Government should stop further implementation of the new curriculum until it can prove that it is much better than 8-4-4, a new report has recommended.
The report by the Kenya National Union of Teachers (Knut) pours cold water on the much hyped roll-out and effectiveness of the Competency Based Curriculum (CBC), describing it as “developed by a foreign NGO” and “hurriedly done”.
“Kenya is not a failing state to implement a curriculum that is developed by a foreign NGO,” the report partly read adding teachers were ill-prepared, poorly trained and could not deliver the CBC.
“Unfortunately, the impact of education is sub-Suharan African countries has been minimised since African countries have often been pressurised to adopt unrealistic reforms by a small number of nameless and faceless experts working in international organisations such as UNESCO, UNFPA, UNICEF, IMF, World Bank who have a hidden agenda and normally exert their influence indirectly behind the scenes.”

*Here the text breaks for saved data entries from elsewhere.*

Calculated properties

compound; space group; case; functional; remark; defect formation energy [eV]
Fe2Co5Si; Pbam; neutral Si on the Fe site, 32-atom supercell, elemental reference states; PBEsol; -; -1.6
Y6Zn5Sn; Immm; neutral B in an interstitial position, 24-atom supercell, elemental reference states; LDA; doubtful: it includes the strain energy of another functional's geometry; 0.7
W2Mo7Pt3; Pm; neutral Pt on the W site, 24-atom supercell, elemental reference states; r2SCAN; doubtful: it includes the strain energy of another functional's geometry; -0.9
LaYPS; R3m; neutral Y interstitial, 52-atom supercell, elemental reference states; OFR2; doubtful: it includes the strain energy of another functional's geometry; 4.4
In2AsSb; P1; neutral Sb vacancy (site 1 of 2), 32-atom supercell, elemental reference states; HSE06; doubtful: it includes the strain energy of another functional's geometry; 2.7
Li2SnF6; P42/mnm; neutral F vacancy (site 1 of 2), 36-atom supercell, elemental reference states; PBEsol; -; 4.6
SrGa6; P4/mmm; neutral H in an interstitial position, 28-atom supercell, Sr-rich conditions; LDA; doubtful: it includes the strain energy of another functional's geometry; 1.0
Sc3Ge4; Cmcm; neutral Ge interstitial, 42-atom supercell, Ge-rich conditions; LDA; doubtful: it includes the strain energy of another functional's geometry; 0.9
PbFe2HfO6; Amm2; neutral O interstitial, 30-atom supercell, elemental reference states; r2SCAN; "not the ground state; doubtful: it includes the strain energy of another functional's geometry"; 0.4
Cu2In3Ga; P-4m2; neutral In on the Ga site, 24-atom supercell, elemental reference states; r2SCAN+D3(BJ)-ATM; doubtful: it includes the strain energy of another functional's geometry; -0.1
La2Pt4Zn3Al; P-4m2; neutral La on the Pt site (site 2 of 3), 30-atom supercell, elemental reference states; HSE06; doubtful: it includes the strain energy of another functional's geometry; 2.5
BaSr2Ti3O9; P-3m1; neutral O vacancy (site 1 of 2), 30-atom cell, from the pure elements; r2SCAN; -; 5.8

First-principles data

GeSnSeTe (R3m) | WC | volume 27 Å³ per atom
SrSi₂ (P-3m1) | DFT-PBEsol | volume 23 Å³ per atom [measured: SrSi2 (P4132): volume 23.26 Å³/atom (diffraction)]
Pt₂AuAg (P2/m) | PET-OMat-S (machine-learned potential) | volume 17 Å³ per atom
Mn2Co5Ni (P4/mmm) | PET-OMat-S (machine-learned potential) | volume 11 Å³ per atom
Ba₂AgSb (Fm-3m) | PBE+D3(BJ) | volume 35 Å³ per atom
Pb₂SSe (Pmm2), external pressure of 1.5 GPa | rVV10 | volume 28 Å³ per atom
TaNbO₄ (Pmmm) | DFT-r2SCAN | volume 12 Å³ per atom
Ge₃S₂Se₄ (P-3m1) | rev-vdW-DF2 | volume 22 Å³ per atom
In3GaTe2Se2 (C2) | DFT-PBEsol | volume 28 Å³ per atom
Co4SiGe3 (Cm) | DFT-PBE | volume 13 Å³ per atom
SnSi₂CGe₂ (Imm2), biaxially strained by +2.4% in the (100) plane | DFT-PBE | volume 20 Å³ per atom
GeSiS₂Se₂ (C2), C2 site ordering, fraction of unlike pairs = 50% | PET-OMAD-S (machine-learned potential) | volume 24 Å³ per atom
NdMnO3 (Pm-3m) | MACE-MPA-0 (machine-learned potential) (remark: not the ground state) | volume 12 Å³ per atom [measured: NdMnO3 (Pnma): volume 11.67 Å³/atom (323 K, diffraction)]
HfZrCl₈ (P-1), biaxially strained by -1.2% in the (100) plane | PBE+D3(BJ) | volume 27 Å³ per atom
LaZr₃Si₄ (Pm) | PET-MAD-S 1.6 (machine-learned potential) | volume 19 Å³ per atom
MnPbCl6 (R3) | DFT (LDA) | volume 23 Å³ per atom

First-principles data

* Ba3N3Os [P63/m], carriers: holes: HSE06 with spin-orbit coupling where it matters, at 300 K (remark: without spin-orbit coupling) density-of-states mass of the holes in HSE06 2.30 mₑ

With DFT-r2SCAN, we obtain for an In atom (bonded to 4 O and 1 H; to 5 O without the defect; 1.94 Å from the defect) at an O vacancy holding one H (charge +1; as H on metal; the missing O was bonded to 2 In and 2 Zn; nearest metals Zn at 2.0 Å, In at 2.1 Å, In at 2.4 Å, Zn at 2.6 Å and Zn at 3.1 Å) in amorphous In-Ga-Zn oxide (In:Ga:Zn = 3:1:1) (remark: such values missed their lab check, which had only other elements; a learned potential made the glass) a QCC C_Q for In-115 of -277 MHz and a η_Q of 0.49. Calculations on an In atom (bonded to 6 O; to 7 O without the defect; 3.65 Å from the defect) at interstitial H (charge -1; as a hydroxyl; nearest metals Zn at 2.3 Å, Ga at 2.4 Å, Zn at 2.6 Å, Ga at 2.7 Å and Zn at 2.7 Å) in amorphous InGaZnO4 with LAK on r2SCAN geometries (remark: such values missed their lab check, which had only other elements; a learned potential made the glass; the structure isn't a minimum in HSE06; it may ionize in a larger cell; metals trap two of the electrons, and in HSE06 such forms are almost never as stable as charge +1; includes a lasting rearrangement of the glass) yield a QCC C_Q for In-115 of 250 MHz. Calculations on an In atom (neighbours O at 2.04, 2.07, 2.12, 2.15 and 2.18 Å; nearest metal In at 3.14 Å; 2.37 Å from the defect) at an O vacancy (charge +2; the missing O was bonded to 2 In and 1 Ga; nearest metals In at 2.4 Å, Ga at 2.6 Å, Ga at 2.8 Å, In at 3.0 Å and Ga at 3.2 Å) in amorphous mixed oxide of indium, gallium and zinc in the atomic proportions 1:2:1 with LAK on r2SCAN geometries (remark: such values missed their lab check, which had only other elements; a learned potential made the glass) yield a QCC C_Q for In-115 of -192 MHz and a η_Q of 0.83. With DFT-r2SCAN, we obtain for an In atom (bonded to 6 O; 3.95 Å from the defect) at interstitial H (charge +1; as a hydroxyl; nearest metals Zn at 2.5 Å, In at 2.6 Å, In at 2.7 Å, In at 2.9 Å and In at 3.2 Å) in amorphous mixed oxide of indium, gallium and zinc in the atomic proportions 2:1:1 (remark: such values missed their lab check, which had only other elements; a learned potential made the glass; the sign means little, as η is near 1) a QCC C_Q for In-115 of -217 MHz and a η_Q of 0.93.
| Crystal | Symmetry | Functional | Result |
|---|---|---|---|
| HfTiZrNi4Sb4 | I-4 | N12 | electron effective mass m* 0.83 m_0 |
| tetragonal BaNbCuAs$_{2}$ | I$\bar{4}$m2, #119 | AM05 | ΔE$_{f}$ -0.61 eV atom⁻¹ |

Now, Knut wants implementation in grade four halted until Government evaluates CBC’s effect on learners during the piloting phase and makes its findings public.The curriculum, also known as 2-6-6-3, was rolled out at the beginning of this year in pre-primary one and two, grades one, two and three with grade four being targeted for 2020 following confusion on the readiness of teachers and availability of resources.
“Since no research was done to justify the change from Outcomes Based Curriculum to CBC framework, education stakeholders should commission summative evaluation of the pilot phase of CBC to determine its effect on learners,” says the report dubbed Teachers Preparedness for the Implementation of the Competence Based Curriculum in Pre-Primary and Lower Primary Grades in Kenya.
“This means that CBC should not be implemented in Grade Four before the result of summative evaluation show that it is a better approach than Outcomes Based Approach,” adds the 98-page report.